When we need to represent an argument horizontally, we will use / (virgule or slash) to divide the premises from the conclusion, so the argument above might also be written as All humans are mortal, Socrates is human / Socrates is mortal.
Notice that the information expressed in the conclusion of this argument is the result of an interaction between the two premises. In its broadest sense, the traditional term syllogism (whose etymology might be rendered as reckoning together
) applies in the first instance to inference that is based on such interaction, and the argument above is a traditional example of a syllogism. Another traditional term, immediate inference, applied to arguments with a single premise.
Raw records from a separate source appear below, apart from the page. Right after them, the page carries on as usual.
crystal  symmetry  case  functional  remark  result
COS adsorbed on bare cubic TaN(100), distorted  -  coverage 0.65 per nm², intact  vdW-DF2  the same calculation in r2SCAN+rVV10 missed its lab check; the clean slab has a lower form in this method; the thin slab distorts; the surface is metastable, as it has a lower form; a bond of the surface opens  E_ads (negative for stable adsorption) -2.08 eV
surface-hydroxylated α-Al2O3(0001) with bridge-bonded OH at an areal density of 15.3 nm⁻²  -  band of the antisymmetric Mo-F stretch of F bonded to Mo (4 modes per cell) at the reacting site before the step O-MoF5* + H2O → O-MoF4(OH)* + HF (earlier: MoF6 binds at O-H and loses F as HF), 1.4 nm² cell  r2SCAN+rVV10  not checked against measurements; less sure, as it couples to atoms that were held  IR band intensity per simulation cell (electric field along the surface normal) 33 km/mol
amorphous 2:2:1 indium-gallium-zinc oxide  -  O atom (bonded to 3 Ga at 1.88 to 1.91 Å), defect-free, quenched sample 1  r2SCAN meta-GGA  such values missed their lab check; a learned potential made the glass  oxygen-17 quadrupolar coupling C_Q 5.78 MHz; electric field gradient asymmetry parameter 0.65
the reaction H2* → 2 H* on Ru(0001) precovered with 2.9 tmm per nm²  -  1.02 nm² cell, tmm: trimethylenemethane  r2SCAN+rVV10//rev-vdW-DF2  the same calculation in rev-vdW-DF2 missed its lab check on clean surfaces' barriers; an adsorbed state may be short-lived  activation barrier relative to the adsorbed reactant 0.03 eV
orthorhombic TiSi2  Fddd  freestanding NW (wire axis ∥ [001], D = 1 nm), with a the shortest axis and c the longest, 48 atoms per repeat, as Ti16Si32  RPBE on rescaled r2SCAN geometries  not checked against measurements; partly reconstructed from the ideal cut  energy per atom relative to the bulk crystal at 0 K 0.592 eV atom⁻¹; excess energy per unit nominal surface area at 0 K 1.66 J m-2
diamond (C)  -  H_i, net spin 1 μB at charge 0 and 0 μB at charge -1  r2SCAN meta-GGA  such values missed their lab check  structural relaxation energy of the q = 0 state from the atomic positions of the q = -1 state 0.10 eV; Huang-Rhys parameter for charge state 0, from the relaxed geometry of charge state -1 0.85; ħω_eff, charge state q = 0, along the 0/-1 configuration coordinate 118 meV; structural relaxation energy of the q = -1 state from the atomic positions of the q = 0 state 0.11 eV; Huang-Rhys parameter for charge state -1, from the relaxed geometry of charge state 0 0.89; ħω_eff, charge state q = -1, along the 0/-1 configuration coordinate 120 meV
Rh Σ5 (001) twist GB (fcc) with F  -  one solute atom per 0.72 nm²  r2SCAN meta-GGA  only its sign was checked against measurements  Rice-Wang change in work of separation per solute atom, solute left in its as-cleaved position (negative if embrittling) -2.09 eV; ΔW_sep (solute at its as-cleaved surface site) -0.46 J m-2
the gas-phase dissociative ionization e⁻ + SiCl3I → SiCl2I + Cl⁺ + 2 e⁻  -  -  PBE0-D3(BJ)//ωB97X-D3(BJ)  not checked against measurements  thermodynamic threshold (T = 0 K) 17.39 eV
an extra Cu atom in organosilicate glass (SiCOH) with one methyl group to each Si  -  charge -1, mean over cells' lowest sites  r2SCAN meta-GGA  the glass is a bond-switching model  Bader charge on the Cu atom 0.18 e; total spin magnetic moment 0 Bohr magnetons
Ni(cyclo[CCHCHCHCH])Cp adsorbed on Ni(111)  -  -  rev-vdW-DF2  -  d_min(Ni_ads-Ni_surf) 2.42 angstrom; d(C_ads–Ni_surf), shortest 1.97 angstrom; longest intra-adsorbate Ni-C bond length 2.17 angstrom; longest C-C bond length in the adsorbate 1.48 angstrom
aqueous cleavage of the Ge-O bond of Ge(OH)3-OSiH3 (a cluster model of SiGe's oxide) by HF2⁻ with NH4⁺  -  3 further explicit waters, etchant at 1 mol/L, its parts already together, associative path  r2SCAN-D4/SMD//B3LYP-D4  this method missed its lab check; the change with temperature is unreliable; the vibrations don't confirm a saddle  log10 of the Eyring rate constant per bond (s⁻¹) at 80 °C and 1 M preassociated etchant 7.7
wurtzite AlN  P63mc  vacancy of Al, charge -2, spin 1/2, about Cs symmetry, nucleus: Al with 4 N at 1.88 to 1.90 Å, 4.62 Å from the atom with the most spin, mean of 2 alike  HSE06 hybrid DFT  -  Voronoi spin population of the atom 0.003 electrons; p-orbital spin population in the atom's PAW sphere 0.002 electrons; atomic d spin population ρ_d (PAW sphere) 0.001 electrons
aqueous conversion of [Co(C4H4O6)(H2O)4]⁺ (octahedral, singlet, ligand bound by 1 alcohol O and 1 carboxyl O, protonated at alcohol O and carboxyl O) to [Co(C4H4O6)(H2O)3]⁺ (octahedral, singlet, ligand bound by 1 alcohol OH and 2 carboxyl O, protonated at alcohol O and coordinated alcohol O)  -  balanced by liquid water; ligand, in any protonation state: L-tartrate  PBE0-D3(BJ)/SMD//B3LYP-D4 with no outer waters  not checked against measurements  standard Gibbs energy change (ΔG°, 25 °C) 13.1 kJ/mol
Al-terminated γ-TiAl(110) with one Ti atom replaced by C at a depth of 4.2 Å  -  indices of the four-atom cell, C relaxes off the site  BEEF-vdW on rescaled rev-vdW-DF2 geometries  the same calculation in rev-vdW-DF2 missed its lab check on pure metals  ΔE_f(C_Ti) vs. CH4(g) − 2 H2(g) and solid Ti 2.80 eV
otherwise adsorbate-free β2(2×4) GaAs(001)  -  reaction H2(g) + CH3* → H* + CH4(g) (exchange with a surface group; the molecule's H atom bonds to the surface group's C atom, and the rest of the molecule stays on the surface) at a surface Ga atom at the trench's edge, a neighbouring As bears H, 2.55 nm² cell  HSE06-D3(BJ)//r2SCAN+rVV10  not checked against measurements  ΔE_ads before reaction (negative if bound) -0.12 eV; reaction energy from separated reactants to separated products -0.27 eV; reaction energy ΔE, separated reactants → adsorbed products (before desorption) -0.53 eV; desorption energy of the gas-phase product 0.26 eV
interstitial B at the Σ3 (112)[1-10] symmetric tilt grain boundary in L12 Al3Sc  -  one solute atom per 1.64 nm²  r2SCAN meta-GGA  not checked against measurements; the host has moments that may be an artifact; the cut leaves faces that lie above the crystal's plain ones  Rice-Wang change in work of separation per solute atom, solute left in its as-cleaved position (negative if embrittling) 0.24 eV; ΔW_sep (solute at its as-cleaved surface site) 0.02 J m-2; bulk-to-free-surface segregation energy of an interstitial solute in Al3Sc, solute left as cleaved (negative ⇒ segregation favoured) -0.97 eV
the second transition state in the aqueous cleavage of the Ge-H bond of GeH(GeH3)F-H (a cluster model of germanium) by F⁻  -  3 further explicit waters, etchant at 1 mol/L, associative path; at this point: Ge-H breaks and H transfer  ωB97M-V/SMD//B3LYP-D4  -  Ge–H(leaving group) Wiberg bond index 0.20; charge of the central Ge in Knizia's intrinsic atomic orbital scheme 1.06 e; IAO charge on the leaving H -0.24 e
a-In-Zn-O (cation ratio In:Zn = 1:3)  -  Zn atom (neighbours O at 1.89, 1.96 and 2.01 Å; nearest metal In at 2.86 Å; 2.28 Å from the defect) at an O vacancy (charge +1; the missing O was bonded to 4 Zn; nearest metals Zn at 1.9 Å, Zn at 2.1 Å, Zn at 2.3 Å, Zn at 2.4 Å and Zn at 3.4 Å)  LAK on r2SCAN geometries  a learned potential made the glass; the structure isn't a minimum in HSE06; it may ionize in a larger cell; this form is never the stable one in HSE06  integrated s spin density within the atom's PAW sphere 0.004 electrons; p-orbital spin population in the atom's PAW sphere 0.011 electrons; spin-up minus spin-down d occupation in the atom's PAW sphere 0.010 electrons
α-quartz SiO2  -  N_O–F_i pair, charge -1, spin 1/2, about C1 symmetry, nucleus: O with 2 Si at 1.61 Å, 3.35 Å from the atom with the most spin  HSE06 hybrid DFT  -  principal component of A(¹⁷O) with the smallest absolute value -1.58 MHz; oxygen-17 hyperfine interaction tensor eigenvalue with the middle absolute value -1.61 MHz; principal component of A(¹⁷O) with the largest absolute value -3.83 MHz; core spin-polarisation contribution to A_iso(¹⁷O) 0.35 MHz
chlorine-on-oxygen substitutional defect in amorphous indium-gallium-zinc oxide (In:Ga:Zn molar ratio of 3:2:1)  -  mean over sites, Fermi level at the conduction band minimum, against ½Cl2 and ½O2  HSE06 hybrid DFT  a learned potential made the glass; not checked against measurements  ΔE_f (charge +1) 1.78 eV
GaN(0001), with NH2 on three in four of the top Ga atoms and NH3 on the rest  -  surface N atom (bonded to 4 Ga; 2.6 Å below the surface's top heavy atom; one of 12 alike)  r2SCAN ΔSCF on r2SCAN+rVV10 geometries  its lab check passed, but had no case like this; the slab has an unscreened polarization field; the slab's own field lowers the top's lines by roughly 0.2 eV against the substrate's  binding energy offset of the nitrogen 1s photoemission peak from the substrate's own peak -0.02 eV; initial-state contribution to the substrate-referenced nitrogen 1s binding-energy shift -0.13 eV
splitting of Si(OSiH3)F2-OSiH3 (model cluster for SiO2) at its Si–O bond by aqueous HF with two etchant molecules taking part  -  3 further explicit waters, etchant at 1 mol/L, its parts already together, associative path  ωB97M-V/SMD//B3LYP-D4  this method missed its lab check  ΔG of the reactant complex vs. separated reactants (25 °C) 34.4 kJ/mol; relative Gibbs energy of TS1 (Si-F formation, 25 °C, separated reactants taken as zero) 41.7 kJ/mol; Gibbs free energy at 25 °C of adduct intermediate Int1 referenced to the infinitely separated reactants 30.4 kJ/mol; Gibbs free energy of the second intermediate (adduct) relative to the separated reactants at 25 °C 40.8 kJ/mol; free energy of the third transition state (Si-O bond breaking) with respect to the isolated reactants at 25 °C 47.7 kJ/mol; Gibbs free energy change from the separated reactants to the product complex at 25 °C 10.9 kJ/mol
a-In-Zn-O (cation ratio In:Zn = 1:1)  -  In atom (bonded to 5 O at 2.09 to 2.28 Å), defect-free, quenched sample 2  LAK on r2SCAN geometries  such values missed their lab check, which had only other elements; a learned potential made the glass  quadrupole coupling constant C_Q of ¹¹⁵In 241 MHz
Ge_Si defect in the topmost plane of the Si-terminated (110) surface of Mo3Si  -  -  rev-vdW-DF2  this method missed its lab check on pure metals  substitutional formation energy E_form (Ge supplied by solid germanium, Si removed to solid silicon) -0.05 eV; energy change on moving the impurity to this site from an equivalent site 3.2 Å below the surface -0.69 eV
gaseous SeCl(SH)  -  name: chloro(sulfanyl)selenium  ωB97M-V without VV10//ωB97X-D3(BJ)  -  magnitude of the dipole moment 1.62 D
amorphous InGaZnO4 of low density (5.24 g/cm³)  -  In atom (bonded to 6 O; 3.85 Å from the defect) at an O vacancy holding one H (charge -1; as H on metal; the missing O was bonded to 2 In, 1 Ga and 1 Zn; nearest metals Zn at 1.8 Å, Ga at 1.9 Å, In at 2.0 Å, In at 2.6 Å and In at 3.8 Å)  LAK on r2SCAN geometries  such values missed their lab check, which had only other elements; a learned potential made the glass; it may ionize in a larger cell; metals trap two of the electrons, and in HSE06 such forms are almost never as stable as charge +1  quadrupole coupling constant C_Q of ¹¹⁵In -172 MHz
two-atom system of uncharged Co and Bi in free space  -  lowest electronic state found  scalar-relativistic r2SCAN  -  ε_HOMO(R = 0.8 Å) -4.83 eV; ε_HOMO(R = 0.9 Å) -5.71 eV; ε_HOMO(R = 1 Å) -5.58 eV; ε_HOMO(R = 1.1 Å) -4.92 eV; ε_HOMO(R = 1.2 Å) -5.12 eV; ε_HOMO(R = 1.3 Å) -4.62 eV
amorphous Si3N4 slab terminated by NH2 (4.3 nm⁻²) and NH (4.3 nm⁻²)  -  Cl atom (in Cl3Hf; bonded to Hf; one of 3 alike) of the adsorbed product of the step N-H* + HfCl4 → N-HfCl3* + HCl, coverage 0.86 per nm²  PBEsol ΔSCF on r2SCAN+rVV10 geometries  its lab check passed, but had no case like this; one small patch, and a learned potential made the glass; the surface is metastable, as it has a lower form; the product may have lower forms  BE(Cl 2p3/2) relative to E_vac of the surface prior to adsorption (single-line experimental calibration) 202.62 eV
monoclinic (P21/c) Hf0.5Zr0.5O2 with La on 12.5% of the cation sites and Nb on 12.5% of the cation sites  -  stress-free, one quasi-random Hf12Zr12La4Nb4O64 cell  HSE06 on r2SCAN+rVV10 geometries  not checked against measurements  ΔE vs. Pca2_1 -21.0 meV per formula unit
native oxide of molybdenum, modeled as amorphous MoO3 with 4.1 OH per nm²  -  MoO2Br2 adsorbed, 1.46 nm² cell  r2SCAN+rVV10  one patch of a glass that a learned potential made  nearest-neighbor distance from the molecule's Mo to surface O 2.37 angstrom; nearest-neighbor distance from the molecule's O to surface H 1.75 angstrom; relative lengthening of the molecule's most elongated Mo-O bond upon adsorption 3 %; net Bader charge of the adsorbed molecule 0.05 e
two-atom system of uncharged Be and Te in free space  -  lowest electronic state found, head-on collision, by centre-of-mass energy  scalar-relativistic LDA  not checked against measurements  r_min at 1 eV 1.560 angstrom; r_min at 3 eV 1.487 angstrom; r_min at 10 eV 1.323 angstrom; r_min at 30 eV 1.087 angstrom; r_min at 100 eV 0.806 angstrom; r_min at 300 eV 0.586 angstrom
monoclinic P21/c ZrO2 with Ce replacing 12.5% of the cations, the Ce filling neighbouring cation planes one after another, normal to the polar phase's c axis  -  stress-free, Zr28Ce4O64 cell  r2SCAN+rVV10  -  monoclinic cell angle 98.7 degrees; cell volume normalized per cation site 35.97 Å³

The term immediate is not used here in a temporal sense but instead to capture the idea of a conclusion that is inferred from a premise directly and thus without the mediation
of any further premises.
It is useful to have some abstract notation so that we can state generalizations about reasoning without pointing to specific examples. We will use the lower case Greek letters—most often φ, ψ, and χ—to stand for the individual sentences. And we will use an upper case Greek letter—most often Γ, Σ, and Δ—to stand for a set of sentences, such as the set of premises of an argument. The general form of an argument can then be expressed horizontally as Γ / φ, where Γ is the set of premises and φ is the conclusion.
Although we speak of the premises of an argument as forming a set, in practice what appears above a vertical line or to the left of the sign / will often be a list of sentences, and a symbol like Γ may often be thought of as standing for such a list. The reason for speaking of a set of premises rather than a list is that we will have no interest in the order of the premises or the number of times a premise appears when the premises of an argument are given by a list. We ignore just such features of a list when we move from the list to the set whose members it lists—as we do when we use the notation {a1, a2, …, an} for a set with members a1, a2, …, an. So, although premises will always be listed in concrete examples, we will regard two arguments that share a conclusion as the same when their premises constitute the same set. However, when a symbol for a set appears in a list, we will understand it to abbreviate some list of its members. One common use of this idea will be to employ the notation Γ, φ
to stand for any list of sentences that includes the sentence φ. That is, we know that φ is included in the list because it is shown; in addition, the list will also include any sentences contributed by Γ, and this may be none at all since Γ might have no members.